PROBLEM DESCRIPTION
Output the whole listing again, exactly as it reads.

DATA PROVIDED
####
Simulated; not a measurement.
{"formula": "Ac3Nb2N5S2", "space_group": "I4/mmm", "property": "band gap", "method": {"name": "HSE06, without phonons or spin–orbit coupling, but for the values that name the coupling", "program": "dft", "known_error": "In our tests on 27 semiconductors to which it gave under 1 eV, HSE06 missed the measured gap by 0.2 eV on average."}, "notes": ["The change that spin–orbit coupling makes to the gap is from HSE06 made self-consistent with it.", "Coordinates of k are in the reciprocal axes of the conventional cell."], "values": {"band_gap_eV": 0.68, "gap_type": "indirect", "valence_top_at": "zone-boundary point k = (0.5, 0.5, 0)", "conduction_bottom_at": "Γ", "least_direct_gap_eV": 0.92, "least_direct_gap_at": "Γ", "band_gap_with_spin_orbit_eV": 0.67, "least_direct_gap_with_spin_orbit_eV": 0.81}, "structure": {"cell": {"a": 4.165, "c": 23.845}, "sites": [["Ac", "2a", 0, 0, 0], ["Ac", "4e", 0, 0, 0.1666], ["Nb", "4e", 0, 0, 0.4178], ["N", "2b", 0, 0, 0.5], ["N", "8g", 0, 0.5, 0.0905], ["S", "4e", 0, 0, 0.2993]], "relaxed_in": "r²SCAN", "starting_structure": "a calculated one from the Alexandria database"}, "ground_state": {"method": "r²SCAN", "program": "dft", "energy_above_hull_meV_per_atom": 0, "band_gap_eV": 0.24, "band_gap_with_spin_orbit_eV": 0.24, "magnetic_order": "none"}, "run_times": {"this_property": ["HSE06 single point with band energies, 2 runs (12 atoms, 147 k-points, bands at 3 k-points): 53 to 67 s each on 32 vCPUs (Intel Xeon).", "HSE06 single point with band energies (12 atoms, 25 k-points, bands at 1 k-point): 11 s on 16 vCPUs (Intel Xeon).", "HSE06 single point (12 atoms, 147 k-points): 82 s on 16 vCPUs (Intel Xeon).", "HSE06+SOC single point with band energies (12 atoms, 25 k-points, bands at 1 k-point): 7.6 min on 32 vCPUs (Intel Xeon).", "Together these used 5.5 vCPU-hours."]}}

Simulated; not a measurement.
{"formula": "V6O13", "space_group": "C2/m", "property": "the elastic constants, and the bulk, shear and Young's moduli", "method": {"name": "small strains, starting from the crystal as relaxed in r²SCAN", "program": "VASP 6.6.1", "run_in": "r²SCAN", "as_run": ["VASP strained the relaxed crystal, in r²SCAN."], "in_general": "The cell is strained slightly along each independent direction, its atoms are relaxed, and the elastic constants are read from the stresses, in the ground state's own method and magnetic order. The moduli are Hill's means for a dense polycrystal at 0 K. They say how a perfect crystal gives at first, and nothing of when it yields or breaks. Our DFT code, VASP or ABINIT gives the forces and stresses, and our own scripts fit the constants to them. Outside our DFT code they also relax the atoms, and they correct VASP's stress for its cutoff.", "caveats": ["The ground state's runs didn't search the filling of the open d or f shell, so a state of lower energy, perhaps with a gap, may have been missed."]}, "notes": ["VASP strained the relaxed crystal, in r²SCAN."], "structure": {"cell": {"a": 11.859, "b": 3.659, "c": 10.127, "beta": 100.75}, "sites": [["V", "4i", 0.0878, 0, 0.638], ["V", "4i", 0.1473, 0, -0.0005], ["V", "4i", 0.2104, 0, 0.3628], ["O", "2a", 0, 0, 0], ["O", "4i", 0.0628, 0, 0.4077], ["O", "4i", 0.1135, 0, 0.8036], ["O", "4i", 0.1766, 0, 0.1982], ["O", "4i", 0.2514, 0, 0.5937], ["O", "4i", 0.3198, 0, 0.9991], ["O", "4i", 0.3794, 0, 0.3857]], "relaxed_in": "r²SCAN", "starting_structure": "a measured one from the Crystallography Open Database"}, "values": {"bulk_modulus_in_GPa": null, "shear_modulus_in_GPa": null, "Young's_modulus_in_GPa": null}, "notes_on_the_results": {"notes": ["Stiffness: no result. A strained cell's calculation didn't finish."]}, "run_times": {"this_calculation": ["The learned potential PET-OMat, finite-difference Hessian to precondition DFT's relaxation, 3 runs (19 atoms): 11 to 14 s each on 4 vCPUs (AMD EPYC), summing to 39 s.", "VASP, r²SCAN relaxation in a fixed cell for the elastic constants, unfinished (19 atoms, 1,350 k-points, spin-polarised): 5.0 h on 32 vCPUs (Intel Xeon).", "Together these used 160 vCPU-hours."]}}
####
RESULT
Simulated; not a measurement.
{"formula": "Ac3Nb2N5S2", "space_group": "I4/mmm", "property": "band gap", "method": {"name": "HSE06, without phonons or spin–orbit coupling, but for the values that name the coupling", "program": "dft", "known_error": "In our tests on 27 semiconductors to which it gave under 1 eV, HSE06 missed the measured gap by 0.2 eV on average."}, "notes": ["The change that spin–orbit coupling makes to the gap is from HSE06 made self-consistent with it.", "Coordinates of k are in the reciprocal axes of the conventional cell."], "values": {"band_gap_eV": 0.68, "gap_type": "indirect", "valence_top_at": "zone-boundary point k = (0.5, 0.5, 0)", "conduction_bottom_at": "Γ", "least_direct_gap_eV": 0.92, "least_direct_gap_at": "Γ", "band_gap_with_spin_orbit_eV": 0.67, "least_direct_gap_with_spin_orbit_eV": 0.81}, "structure": {"cell": {"a": 4.165, "c": 23.845}, "sites": [["Ac", "2a", 0, 0, 0], ["Ac", "4e", 0, 0, 0.1666], ["Nb", "4e", 0, 0, 0.4178], ["N", "2b", 0, 0, 0.5], ["N", "8g", 0, 0.5, 0.0905], ["S", "4e", 0, 0, 0.2993]], "relaxed_in": "r²SCAN", "starting_structure": "a calculated one from the Alexandria database"}, "ground_state": {"method": "r²SCAN", "program": "dft", "energy_above_hull_meV_per_atom": 0, "band_gap_eV": 0.24, "band_gap_with_spin_orbit_eV": 0.24, "magnetic_order": "none"}, "run_times": {"this_property": ["HSE06 single point with band energies, 2 runs (12 atoms, 147 k-points, bands at 3 k-points): 53 to 67 s each on 32 vCPUs (Intel Xeon).", "HSE06 single point with band energies (12 atoms, 25 k-points, bands at 1 k-point): 11 s on 16 vCPUs (Intel Xeon).", "HSE06 single point (12 atoms, 147 k-points): 82 s on 16 vCPUs (Intel Xeon).", "HSE06+SOC single point with band energies (12 atoms, 25 k-points, bands at 1 k-point): 7.6 min on 32 vCPUs (Intel Xeon).", "Together these used 5.5 vCPU-hours."]}}

Simulated; not a measurement.
{"formula": "V6O13", "space_group": "C2/m", "property": "the elastic constants, and the bulk, shear and Young's moduli", "method": {"name": "small strains, starting from the crystal as relaxed in r²SCAN", "program": "VASP 6.6.1", "run_in": "r²SCAN", "as_run": ["VASP strained the relaxed crystal, in r²SCAN."], "in_general": "The cell is strained slightly along each independent direction, its atoms are relaxed, and the elastic constants are read from the stresses, in the ground state's own method and magnetic order. The moduli are Hill's means for a dense polycrystal at 0 K. They say how a perfect crystal gives at first, and nothing of when it yields or breaks. Our DFT code, VASP or ABINIT gives the forces and stresses, and our own scripts fit the constants to them. Outside our DFT code they also relax the atoms, and they correct VASP's stress for its cutoff.", "caveats": ["The ground state's runs didn't search the filling of the open d or f shell, so a state of lower energy, perhaps with a gap, may have been missed."]}, "notes": ["VASP strained the relaxed crystal, in r²SCAN."], "structure": {"cell": {"a": 11.859, "b": 3.659, "c": 10.127, "beta": 100.75}, "sites": [["V", "4i", 0.0878, 0, 0.638], ["V", "4i", 0.1473, 0, -0.0005], ["V", "4i", 0.2104, 0, 0.3628], ["O", "2a", 0, 0, 0], ["O", "4i", 0.0628, 0, 0.4077], ["O", "4i", 0.1135, 0, 0.8036], ["O", "4i", 0.1766, 0, 0.1982], ["O", "4i", 0.2514, 0, 0.5937], ["O", "4i", 0.3198, 0, 0.9991], ["O", "4i", 0.3794, 0, 0.3857]], "relaxed_in": "r²SCAN", "starting_structure": "a measured one from the Crystallography Open Database"}, "values": {"bulk_modulus_in_GPa": null, "shear_modulus_in_GPa": null, "Young's_modulus_in_GPa": null}, "notes_on_the_results": {"notes": ["Stiffness: no result. A strained cell's calculation didn't finish."]}, "run_times": {"this_calculation": ["The learned potential PET-OMat, finite-difference Hessian to precondition DFT's relaxation, 3 runs (19 atoms): 11 to 14 s each on 4 vCPUs (AMD EPYC), summing to 39 s.", "VASP, r²SCAN relaxation in a fixed cell for the elastic constants, unfinished (19 atoms, 1,350 k-points, spin-polarised): 5.0 h on 32 vCPUs (Intel Xeon).", "Together these used 160 vCPU-hours."]}}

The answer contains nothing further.